Sunday, March 16, 2008

Chapter: 6

HOPE IS A GOOD THING
25th October 2003


You must be wondering why I am so obsessed with hope. I mean it’s perfectly alright if you wish for something but if your wish doesn’t come true, how long can you hold on to it. Isn’t it easier to just let go? I mean all we are doing then is Hoping against hope. You know deep inside your mind that your wish will now never come true but still there is a part inside your heart which tells you that you shouldn’t let go of your desires, wishes, and hopes. I read somewhere that a human can last for thirty days without food, few days without water, few minutes without oxygen but only a few seconds without hope. Then why should I lose hope, why should I lose my purpose, lose the ideals upon which I have based my life, why should I abandon them?

So after the day she was gone I thanked god because it could have been worse; Only because I kept on hoping all these years was I blessed with such a special friend and now even if she is gone, I cannot forget what she taught me, I cannot forget the days she was with me. Imagine if she wouldn’t have even come at all in my life. And more importantly she believes in me, she knows I didn’t do anything wrong, so why should I be sad? Why should I think she is gone for eternity, why my friend then shouldn’t I hope that she will be back one day.

And as I said before hope never dies, she did come back. Things weren’t normal as before but yes they became a lot better. We started mailing to each other; she used to tell me about her whole day, about her studies, her friends. She was supposed to go to a Boarding School and this would be the first time when she would be out of her home. So she definitely was nervous about the kids there, how she would be able to adjust but I always was there to ease her worries. I was also nervous as hell because she is such a sweet, little, innocent girl, and you guys know about Boarding School. The kids there, are really smart and manipulative, it’s definitely tough to survive in there. But in a way, I was also happy for her, because I didn’t want that she should be in her comfort zone always for rest of her life, someday she had to come out of the cocoon. Although you mite feel, I am losing my mind here, as I always was in favor of innocence and protecting the kids in a cocoon so that they are away from this phony world but I have come to realize this important point the hard way and you also have to understand that you won’t be there with your loved ones always, sometimes they will be all alone and then they should be in a position to deal with all this. I am not saying she should become just like them but of course she should be able to handle them without getting hurt.

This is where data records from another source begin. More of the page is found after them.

1. NaSi2N3 (#36), (110) slab: r2SCAN meta-GGA E_vac − E_VBM 4.54 eV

DFT-PBE run on Na2PtH4 (I4/mmm) finished: volume = 14 Å³ per atom; vs experiment: volume 13.49 Å³/atom (diffraction)
DFT-r2SCAN run on orthorhombic NbO₃Sr (Cmcm), at a pressure of 5 GPa finished: volume = 12 Å³ per atom; vs experiment: NbO3Sr (Pnma) at ambient pressure: volume 13.07 Å³/atom (diffraction)
DFT-PBE run on orthorhombic NiPdSi₂ (Pmn2₁) finished: volume = 14 Å³ per atom
DFT-PBE run on monoclinic Ge₂HfNiSi₂ (C2) finished: volume = 16 Å³ per atom
rev-vdW-DF2 run on half-Heusler LuPtBi (F-43m) finished: volume = 25 Å³ per atom
EAM (force field) run on rhombohedral PdPt₃ (R3̄m) finished: volume = 15 Å³ per atom
DFT-PBE run on monoclinic F₃MgN₃Pt₃ (Pm), biaxial ε∥ = -1%, (001) plane finished: volume = 14 Å³ per atom
PET-OMAD-S (machine-learned potential) run on Zn3P2 (Ia-3), at 5 GPa finished: volume = 17 Å³ per atom; vs experiment: Zn3P2 (P42/nmc) at ambient pressure: volume 18.59 Å³/atom (diffraction)
PBE+U run on hexagonal Ba₃Co₂MoO₉ (P6₃/mmc) finished: volume = 13 Å³ per atom
DFT-PBE run on monoclinic GaInS₃ (C2/m), biaxial ε∥ = -2%, (100) plane finished: volume = 23 Å³ per atom
DFT-PBE run on tetragonal Co₅NiTa₂Ti₂ (P4/mmm) finished: volume = 13 Å³ per atom
MACE-MPA-0 (machine-learned potential) run on orthorhombic O₆PbSrZr₂ (Amm2) finished: volume = 15 Å³ per atom
DFT-PBEsol run on Cd2HgZnS4 (P3m1), -1% uniaxial strain along [11-20] finished: volume = 23 Å³ per atom
DFT-PBEsol run on cubic diamond (carbon) finished: volume = 6 Å³ per atom; vs experiment: volume 5.67 Å³/atom (323 K, diffraction)
non-SCC DFTB (tight binding) run on beta-silicon nitride (P6₃/m) finished: volume = 10 Å³ per atom; vs experiment: volume 10.39 Å³/atom (150 K, diffraction)
PBE+D3(BJ) run on tetragonal Bi₂Cl₂OS (P4̄m2) finished: volume = 22 Å³ per atom
DFT (LDA) run on rhombohedral CaPbSe₂ (R3̄m) finished: volume = 27 Å³ per atom
MACE-MPA-0 (machine-learned potential) run on trigonal AlGaInN₃ (P3m1) finished: volume = 13 Å³ per atom
PET-MAD-S 1.6 (machine-learned potential) run on monoclinic Al₅Ga₃Sr₂ (P2), -1.2% strain applied along the [001] axis finished: volume = 21 Å³ per atom
DFT-PBE run on orthorhombic C₂MnV₂ (Pbam) finished: volume = 9 Å³ per atom
DFT-PBE run on hexagonal N₂TaTi (P6̄m2) finished: volume = 10 Å³ per atom
DFT-r2SCAN run on TaV2MoCN3 (P3m1), -1.2% biaxial strain in the (0001) plane finished: volume = 9 Å³ per atom
DFT-PBE run on ZrMoN2 (P-6m2) finished: volume = 11 Å³ per atom
PBE+D3(BJ) run on rhombohedral Hg₂IP (R3m), +1.2% strain applied along the [112̄0] axis finished: volume = 32 Å³ per atom
DFT-PBEsol run on monoclinic Al₆As₂PSb₃ (Cm) finished: volume = 26 Å³ per atom
WC run on SiSn (Pmma), -3% uniaxial strain along [010] finished: volume = 27 Å³ per atom
MACE-MPA-0 (machine-learned potential) run on ZnSO4 (I-4) finished: volume = 16 Å³ per atom; vs experiment: ZnSO4 (Pnma): volume 11.55 Å³/atom (diffraction)
MACE-MPA-0 (machine-learned potential) run on NiCu2Zn (P4/mmm) finished: volume = 12 Å³ per atom; vs experiment: volume 12.01 Å³/atom (diffraction)
DFT-PBE run on cubic Al₃GaN₄ (P4̄3m) finished: volume = 11 Å³ per atom
PET-MAD-S 1.6 (machine-learned potential) run on rock-salt lanthanum nitride (Fm3̄m) finished: volume = 18 Å³ per atom; vs experiment: volume 18.50 Å³/atom (diffraction)
rigid-ion Morse (force field) run on tetragonal Ba₂O₆SnZr (P4/mmm), at a pressure of 4 GPa finished: volume = 14 Å³ per atom
DFT (LDA) run on trigonal SSeZn₂ (P3m1), -1% strain applied along the [112̄0] axis finished: volume = 20 Å³ per atom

She used to write weekly from her school and I used to really wait for that mail. I always hoped that everything was fine with her. Oh yeah, I did forget to mention she used to get ill very often. Don’t know why but maybe because she used to take things directly to her heart. She definitely was alone there; I mean it’s pretty hard to find people like you if you happen to be a good person like her. I encouraged her to make new friends there so that she wasn’t all alone. But you could gauge from her letters that she was finding it tough to adjust in new surroundings. I could only pray and motivate her to see silver lining in the dark clouds and keep believing in herself and God. She used to believe in Angels, she told me they are her only hope, and after meeting Anie I too started believing in them and I prayed each night to God and Angels to take care of my friend, my angel.